Excessive out-of-order UDP packets with recent Leap 15.2 and 15.3 kernels.

Hi everyone,

I have observed that Leap 15.2 kernels 5.3.18-lp152.72.1 onwards frequently deliver UDP packets out of order.
The current Leap 15.3 kernel 5.3.18-59.19 has the same issue, but older Leap 15.3 kernel 5.3.18-57.3 from http://download.opensuse.org/distribution/leap/15.3/repo/oss/ is ok.
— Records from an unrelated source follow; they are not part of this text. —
Calculated properties

LiTi2O4 in I41/amd, point defect Fe_Li, 1/4 substitution by GGA-PBE -> substitution energy 3.76 eV
PtCu4 in Immm by GGA-PBE -> volume 12.8 Å³ per atom
alpha-Ga2O3 in R-3c, neutral Li interstitial, 40-atom cell, Ga-rich by DFT-LDA -> formation energy 0.77 eV
B2 AlPd in Pm-3m by GGA-PBEsol -> density of states within about 0.2 eV of the Fermi level 0.315 states/eV per atom
MoReS4, Bi substituting for Re in a sheet, under +1.6% of biaxial strain in its plane, 25% Bi by r²SCAN -> density of states within about 0.4 eV of the Fermi level 0.150 states/eV per atom
cadmium(II) chloride in R-3m, nanosheet, 2-layer stack by PBEsol+D3(BJ) -> ionization energy 7.93 eV
BaCd2Sb2(11-20) slab in P-3m1, 4.9 Å thick film by PBE+D4 -> electron affinity 3.00 eV
W3MoS4Se4 in Pm by rev-vdW-DF2 -> formation energy -0.78 eV per atom
LaY2TaO7 in Cmcm by r²SCAN -> volume 13.7 Å³ per atom
HfTiSi2(010) slab in Pmc21, 15.4 Å thick film by DFT-LDA -> density of states within about 0.2 eV of the Fermi level 0.631 states/eV per atom
Cd2SbPS6 in Cm by PET-MAD-S 1.6+D3(BJ) (machine-learned potential) -> volume 23.1 Å³ per atom
dititanium carbide in C2/m, point defect P_C, 1/12 substitution by GGA-PBE -> lattice constant a 5.399 Å, lattice constant b 3.115 Å, lattice constant c 5.155 Å, mean distance from the doped site to its 6 nearest neighbours 2.326 Å, change in volume per atom 2.234 %
CrCS in Pmn21, point defect V_C⁰, 24-atom host supercell, chemical potentials taken from the elemental phases by MACE-MPA-0 (machine-learned potential) (remark: doubtful: it relaxed to a cell whose proportions differ from the given one's by over 8%) -> formation energy -1.00 eV
SiGe in P3m1, point defect Ge_Si⁰, 36-atom simulation cell, Si-rich chemical potentials by PET-OMat-S (machine-learned potential) -> formation energy -0.10 eV
Hf2Nb3CN4 in Immm by GGA-PBE -> density of states within about 0.4 eV of the Fermi level 0.393 states/eV per atom
modified spinel magnesium orthosilicate, point defect Li_i⁰, 28-atom simulation cell by rSCAN -> calculated widest gap near the Fermi level 5.477 eV, calculated gap between filled and empty levels 0.000 eV; vs expt.: undoped Mg2SiO4 (forsterite, Pnma): band gap 8.7 eV (300 K, normal-incidence specular reflectance)
tetragonal barium peroxide(001) slab, 6.8 Å thick film by HSE06@PBE -> calculated band gap 4.22 eV
face-centered cubic cobalt(110) slab, 13.7 Å thick film by GGA-PBE -> magnetic moment 1.74 μB per atom
Ta3NbC2S4, sheet by r²SCAN -> density of states within about 0.4 eV of the Fermi level 0.261 states/eV per atom, energy of mixing from Nb2CS2 and Ta2CS2 as such sheets -2.873 meV/atom
GaAlNP in R3m, point defect V_P⁰, 52-atom simulation cell by r²SCAN -> density of states within about 0.4 eV of the Fermi level 0.087 states/eV per atom
cristobalite-type boron arsenate by HSE06@PBE -> calculated widest gap near the Fermi level 6.340 eV, calculated gap between filled and empty levels 6.340 eV
SnGe3Si2N8 in C2, neutral Ge-on-Si antisite, 28-atom cell by GGA-PBEsol -> mean outward shift of the defect site's first shell of neighbours 0.091 Å, largest shift of a host atom 0.102 Å
WGeSi, thin film exposing the (100) face, roughly 8 angstroms thick by GGA-PBEsol -> work function 4.91 eV
ScAlSb2 in R3m, (11-20) surface, 6.7 Å film by HSE (remark: doubtful: the cell's symmetry or starting geometry may have kept it from a lower structure) -> ionization energy 5.09 eV
Ga2Al2As3P in Fmm2 by GGA-PBE -> density 4.075 g/cm³, mean distance to the nearest neighbour 2.428 Å, lattice constant a 8.033 Å, lattice constant b 8.034 Å, lattice constant c 11.35 Å, mean distance from P to its 4 nearest neighbours 2.402 Å
B20 cobalt monosilicide(001) slab, 8.8 Å thick film by GGA-PBEsol -> surface energy 2.24 J/m²
Al3InP4 in P-43m by WC -> hole mass (harmonic mean over directions) 0.346 m_e, energy of mixing from AlP and InP in the F-43m structure 9.154 meV/atom
4H hexagonal elemental silver(0001) slab, 7.0 Å thick film by GGA-PBEsol -> surface energy 1.05 J/m²; vs expt.: Ag (Fm-3m): mean surface energy 1.14 J/m² (crystal-vapour)
baddeleyite-type TiO2 in P21/c, (001) surface, 10.0 Å film by GGA-PBE -> ionization energy 7.62 eV; vs expt.: TiO2 (P42/mnm): ionisation energy 7.36 eV (single crystal, (001) face, photoelectron spectroscopy)
C14 CaMg2, point defect V_Mg⁰ (12-fold site), 36-atom simulation cell by DFT-LDA -> density of states within about 0.4 eV of the Fermi level 0.695 states/eV per atom
Sc4InN5(100) slab in C2/m, 18.4 Å thick film by GGA-PBEsol -> work function 3.42 eV
Ta2AsP in P-6m2, point defect V_P⁰, 36-atom host supercell, chemical potentials taken from the elemental phases by MACE-MPA-0 (machine-learned potential) -> formation energy 3.72 eV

The issue is 100% reproducable on Haswell hardware - for example an Intel(R) Core™ i3-4130 CPU @ 3.40GHz machine, and on Broadwell - for example an intel NUC with an Intel(R) Core™ i5-5300U CPU @ 2.30GHz.

I know UDP makes no guarantee of packet delivery order, but previous kernels always seemed to deliver packets in order. Later kernels seem to suffer from excessive out-of-order packet delivery.
Did something change in kernel 5.3.18-lp152.72.1 that would affect this?
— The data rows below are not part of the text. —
an O vacancy near the interface of amorphous HfO2 on amorphous InGaZn4O7 (6.6 Å into the amorphous InGaZn4O7 from interface 2, total charge 0, reaction: the O vacancy + H2 → 2 H on its cations) was studied in r2SCAN meta-GGA (remark: one path at one site in one model; only H's modes are counted; not checked against measurements), where its ZPE correction to the forward barrier (H) equals -0.131 eV, its zero-point vibrational energy (ZPVE) correction to the forward barrier height, deuterium case equals -0.092 eV, its ΔE_ZPE,rev (H) equals -0.103 eV, its ΔZPE‡_rev (D) equals -0.073 eV, its ZPE correction to the reaction energy (H) equals -0.028 eV and its zero-point energy correction to the reaction energy, with deuterium equals -0.020 eV.
an O vacancy near the monoclinic-HfO2(001)/amorphous-SiO2 interface (0.5 Å into the monoclinic HfO2 from interface 2, total charge +1, reaction: H in the O vacancy → the vacancy + H on a nearby anion) was studied in r2SCAN meta-GGA (remark: one path at one site in one model; only H's modes are counted; not checked against measurements), where its ZPE correction to the forward barrier (H) equals -0.073 eV, its zero-point vibrational energy (ZPVE) correction to the forward barrier height, deuterium case equals -0.051 eV, its ΔE_ZPE,rev (H) equals -0.140 eV, its ΔZPE‡_rev (D) equals -0.099 eV, its ZPE correction to the reaction energy (H) equals 0.067 eV and its zero-point energy correction to the reaction energy, with deuterium equals 0.047 eV.
an O vacancy near the interface of amorphous Al2O3 on amorphous InGa3Zn2O8 (1.9 Å into the amorphous Al2O3 from interface 2, total charge +2, reaction: H in the O vacancy + H on a nearby anion → the vacancy + H2) was studied in r2SCAN meta-GGA (remark: one path at one site in one model; only H's modes are counted; not checked against measurements), where its ZPE correction to the forward barrier (H) equals -0.082 eV, its zero-point vibrational energy (ZPVE) correction to the forward barrier height, deuterium case equals -0.058 eV, its ΔE_ZPE,rev (H) equals 0.044 eV, its ΔZPE‡_rev (D) equals 0.031 eV, its ZPE correction to the reaction energy (H) equals -0.127 eV and its zero-point energy correction to the reaction energy, with deuterium equals -0.090 eV.
a near-interface Si dangling bond with three Si neighbours in HfO2/SiO2/Si(001) (0.4 Å into the Si from interface 1, the upper (001) face of Si against SiO2, total charge 0, reaction: Si-H → bare Si + H in a nearby bond) was studied in r2SCAN meta-GGA (remark: one path at one site in one model; the products have a lower arrangement; only H's modes are counted; the same calculation in HSE06 missed its lab check), where its ZPE correction to the forward barrier (H) equals -0.057 eV, its zero-point vibrational energy (ZPVE) correction to the forward barrier height, deuterium case equals -0.040 eV, its ΔE_ZPE,rev (H) equals -0.069 eV, its ΔZPE‡_rev (D) equals -0.048 eV, its ZPE correction to the reaction energy (H) equals 0.012 eV and its zero-point energy correction to the reaction energy, with deuterium equals 0.008 eV.
Within r2SCAN meta-GGA, vacant N site near the boundary between Al2O3 and GaN(0001) (4.1 Å into the GaN from interface 1, the Ga face, (0001), of GaN against Al2O3, total charge +1, reaction: the N vacancy + H2 → 2 H on its cations) (remark: one path at one site in one model; the H2 is bound to the site; only H's modes are counted; not checked against measurements) is found to have a ZPE correction to the forward barrier (H) of -0.075 eV, a zero-point vibrational energy (ZPVE) correction to the forward barrier height, deuterium case of -0.053 eV, a ΔE_ZPE,rev (H) of -0.017 eV, a ΔZPE‡_rev (D) of -0.012 eV, a ZPE correction to the reaction energy (H) of -0.059 eV and a zero-point energy correction to the reaction energy, with deuterium of -0.042 eV.
the near-interface arsenic dangling bond (backed by two gallium atoms and one aluminum atom) in a stack of Al2O3 on arsenic-terminated GaAs(001) (1.0 Å into the GaAs from interface 2, the lower As-terminated (001) face of GaAs against Al2O3, total charge 0, reaction: As• + H2O → As-OH + H) was studied in r2SCAN meta-GGA (remark: one path at one site in one model; the released atom ends up bonded, not free; an end point may not be fully relaxed; more than one step, with one saddle converged; the path dips below its start; the reactants have a lower arrangement; the products have a lower arrangement; only H's modes are counted; not checked against measurements), where its ZPE correction to the forward barrier (H) equals -0.213 eV, its zero-point vibrational energy (ZPVE) correction to the forward barrier height, deuterium case equals -0.151 eV, its ΔE_ZPE,rev (H) equals -0.031 eV, its ΔZPE‡_rev (D) equals -0.022 eV, its ZPE correction to the reaction energy (H) equals -0.182 eV and its zero-point energy correction to the reaction energy, with deuterium equals -0.129 eV.
Within r2SCAN meta-GGA, an O vacancy near the interface of amorphous HfO2 on amorphous In2O3 (6.5 Å into the amorphous In2O3 from interface 1, total charge 0, reaction: the O vacancy + H2 → 2 H on its cations) (remark: one path at one site in one model; more than one step, with one saddle converged; only H's modes are counted; not checked against measurements) is found to have a ZPE correction to the forward barrier (H) of -0.137 eV, a zero-point vibrational energy (ZPVE) correction to the forward barrier height, deuterium case of -0.097 eV, a ΔE_ZPE,rev (H) of -0.096 eV, a ΔZPE‡_rev (D) of -0.068 eV, a ZPE correction to the reaction energy (H) of -0.041 eV and a zero-point energy correction to the reaction energy, with deuterium of -0.029 eV.
oxygen atom at a regular site near the amorphous Al2O3/amorphous In3GaZn2O8 interface (6.8 Å into the amorphous In3GaZn2O8 from interface 1, total charge +1, reaction: O-H → H on another O, sought towards the channel's middle) was studied in r2SCAN meta-GGA (remark: one path at one site in one model; the start is hardly a minimum; the products have a lower arrangement; only H's modes are counted, with one too many at the saddle; not checked against measurements), where its ZPE correction to the forward barrier (H) equals -0.058 eV, its zero-point vibrational energy (ZPVE) correction to the forward barrier height, deuterium case equals -0.041 eV, its ΔE_ZPE,rev (H) equals -0.083 eV, its ΔZPE‡_rev (D) equals -0.059 eV, its ZPE correction to the reaction energy (H) equals 0.025 eV and its zero-point energy correction to the reaction energy, with deuterium equals 0.018 eV.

We noticed this affecting video streaming, but it is easily reproducable using iperf.
Steps to Reproduce:

  • Run an iperf server on the Haswell box.
iperf3 -s
  • Now run a set of 10 tests, asking a remote client to receive 300Mbit blocks of UDP data.
for iter in 0 1 2 3 4 5 6 7 8 9; do echo "iter: $iter"; iperf3 -c 192.168.1.10 -u -b 300M -R | grep "datagrams received out-of-order"; done

Using kernel 5.3.18-lp152.60 I see no out-of-order datagrams.
Using kernel 5.3.18-lp152.87 I see > 10k out-of-order datagrams on each run.

I created a bugzilla ticket for this a while back. Is anyone able to direct me to the maintainers best placed to investigate this?

Thanks,
Simon

@SimonLogan:

Is this something related to “Transmit Packet Steering” (XPS)?
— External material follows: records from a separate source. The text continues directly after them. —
First-principles data

r2SCAN+D3(BJ)-ATM run on monoclinic BaYBSe4 (space group P21/m, monoclinic), chlorine-on-selenium substitution (site 1 of 3), substitution level 1/16 (remark: doubtful) finished: calculated widest band gap in the vicinity of the Fermi level = 0.786 eV
r2SCAN0 run on cubic RbKNaSb (space group F-43m, cubic), neutral potassium monovacancy, 32-atom host supercell (remark: doubtful: the k-mesh, or the interpolation on it, may be too coarse) finished: calculated widest band gap in the vicinity of the Fermi level = 1.378 eV
vdW-DF2 run on hexagonal W2MoCrC4 (space group P-62m, hexagonal) (remark: doubtful: it includes the strain energy of another functional's geometry) finished: formation energy per atom = 0.14 eV/atom
r²SCAN run on IrCu3 (space group P63/mmc), (10-10) surface, 13.4 Å film finished: WF = 5.12 eV
SG4 run on BaPd2Ag4 (space group I4/mmm), (100) surface, 7.0 Å film finished: average DOS within approximately ±0.2 eV of the Fermi level = 0.255 states/eV per atom
MACE-MPA-0 (machine-learned potential) run on orthorhombic Ti2V4Pd3 (space group Fmm2, orthorhombic) finished: volume = 14.9 Å³/atom
HISS run on TaW3Mo4 (space group Immm), (100) surface, 7.9 Å film finished: average DOS within approximately ±0.2 eV of the Fermi level = 0.639 states/eV per atom
r2SCAN+SOC run on orthorhombic Sc7Te (space group Cmcm, orthorhombic) finished: average DOS within approximately ±0.4 eV of the Fermi level = 1.201 states/eV per atom
HSE run on triclinic Cd2ZnS2Se (space group P1, triclinic) finished: calculated widest band gap in the vicinity of the Fermi level = 1.892 eV, calculated gap between the highest occupied and lowest unoccupied levels = 1.892 eV
HSE run on monoclinic Ag3Al (space group C2/c, monoclinic), neutral silver monovacancy (next to 9 Ag and 3 Al), 32-site supercell, μ_Ag at the Ag-rich limit (remark: doubtful: it includes the strain energy of another functional's geometry) finished: formation energy = 0.65 eV
HSE run on Ruddlesden–Popper Sr4Cr3O10 (remark: not the ground state) finished: max. atomic spin moment ms = 1.812 μB
GGA-PBEsol run on Ti4MoIr3 (space group I4/mmm) finished: formation energy per atom = -0.79 eV/atom
HSE run on rhombohedral AgBr3(10-10) (space group R-3m, rhombohedral), film thickness 12.1 Å finished: ionization energy = 7.00 eV
HSE run on Zr6SiSb2 (space group P-62m) finished: calculated band gap = 0.00 eV
GGA-PBEsol run on MnIr3Al2 (space group P-3m1), (10-10) surface, 3.7 Å film finished: average DOS within approximately ±0.2 eV of the Fermi level = 0.997 states/eV per atom, spin polarisation near the Fermi level = 31.77 %, max. atomic spin moment ms = 3.226 μB
rev-vdW-DF2 run on monoclinic SnMoSe3Te (space group Pm, monoclinic), nanosheet, number of layers: 1 finished: formation energy per atom = -0.10 eV/atom
GGA-PBEsol run on orthorhombic CoNi3Cu2 (space group Pmn21, orthorhombic) finished: lowest optical phonon frequency at Γ (imaginary shown as negative) = 62.79 cm⁻¹
GGA-PBEsol run on orthorhombic Fe3Pt4Ni4 (space group Immm, orthorhombic) finished: net spin moment = 1.11 μB/atom
HSE run on orthorhombic Cs2PdSb2(010) (space group Cmcm, orthorhombic), film thickness 7.5 Å finished: calculated smallest direct gap = 1.703 eV
r²SCAN run on ZrTe3, neutral zirconium on the tellurium site (next to 4 Zr) in a sheet, 32-atom host supercell (remark: doubtful) finished: WF = 5.08 eV
SevenNet-l3i5 (machine-learned potential) run on monoclinic Sc8Ir2CuAu3In2 (space group Pm, monoclinic) finished: volume = 19.7 Å³/atom
GGA-PBEsol run on trigonal Ru3RhPt2(11-20) (space group P3m1, trigonal), film thickness 6.8 Å finished: average DOS within approximately ±0.2 eV of the Fermi level = 1.438 states/eV per atom
BLYP run on rhombohedral CaY2Al9 (space group R-3m, rhombohedral), hafnium-on-calcium substitution, substitution level 1/4 finished: average DOS within approximately ±0.4 eV of the Fermi level = 0.480 states/eV per atom
EAM (force field) run on Ta5WAu2 (space group P-4m2) finished: transverse elastic wave velocity in the polycrystal = 1.908 km s⁻¹, θD from the mean sound velocity = 241.8 K
PBEsol+SOC run on B2 USb(110), film thickness 15.6 Å finished: E_surf = 0.95 J/m2
HISS run on orthorhombic ZrNiGe(001) (space group Pnma, orthorhombic), film thickness 10.9 Å finished: calculated band gap = 0.00 eV
vdW-DF-cx run on triclinic SnSiTe3 (space group P-1, triclinic) finished: calculated gap between the highest occupied and lowest unoccupied levels = 0.050 eV
r²SCAN run on tetragonal Mg4Zr5(100) (space group I4/mmm, tetragonal), film thickness 14.1 Å finished: avg. NN distance rNN = 3.037 Å, distance between the top and bottom atomic planes of the slab = 12.47 Å, min. internuclear distance = 2.855 Å
PBEsol+DMFT run on Co4Pt5 (space group I4/mmm), Ga substituting for Pt (next to 8 Co and 4 Pt), 1 in 15 finished: maximum PM-phase persistent d-shell moment = 1.323 μB, maximum equal-time d-shell moment = 1.823 μB
GGA-PBEsol run on trigonal SnNi2S3 (space group P-3m1, trigonal) finished: crystal density = 5.614 g/cm^3, avg. NN distance rNN = 2.305 Å, lattice parameter a = 6.759 Å, lattice constant c = 4.968 Å, mean separation ⟨d⟩ between sulfur and its 3 closest neighbors = 2.247 Å
HSE run on tetragonal BaNi2Ga2(100) (space group I4/mmm, tetragonal), film thickness 8.3 Å (remark: doubtful: it includes the strain energy of another functional's geometry) finished: E_surf = 0.85 J/m2
r²SCAN run on tetragonal Ba2Bi(100) (space group I4/mmm, tetragonal), film thickness 10.4 Å finished: avg. NN distance rNN = 3.558 Å, distance between the top and bottom atomic planes of the slab = 9.766 Å, min. internuclear distance = 3.418 Å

  • AFAICS, XPS is enabled – “/usr/src/linux-5.3.18-59.19-obj/x86_64/default/.config:CONFIG_XPS=y”.

<https://www.kernel.org/doc/html/latest/networking/scaling.html#xps-transmit-packet-steering>

@dcurtisfra Thanks for the suggestion.

This link says XPS was incorporated into kernel 2.6.38. Since we’re on kernel 5.3 I think it’s unlikely that the introduction of this feature is to blame.
Maybe some default behaviour has changed recently though.

XPS appears to be hardware-specific (only active on network devices with multiple transmit queues) and I am unable to write to /sys/class/net/eth0/queues/tx-0/xps_cpus on my NUC.
I don’t know whether this means my network device doesn’t have multiple tx queues.

Thanks,
Simon

@SimonLogan:

You’ll have to inspect the Kernel sources – ‘/lib/modules/5.3.18-59.19-default/source/Documentation/networking/scaling.rst’.

  • get_xps_queue
    ” is being used by the Kernel, for example in ‘/lib/modules/5.3.18-59.19-default/source/net/core/dev.c’.

On the other hand ‘/lib/modules/5.3.18-59.19-default/source/drivers/net/hyperv/netvsc_drv.c’ isn’t using XPS, yet – to do (some dayone dayover the rainbow) …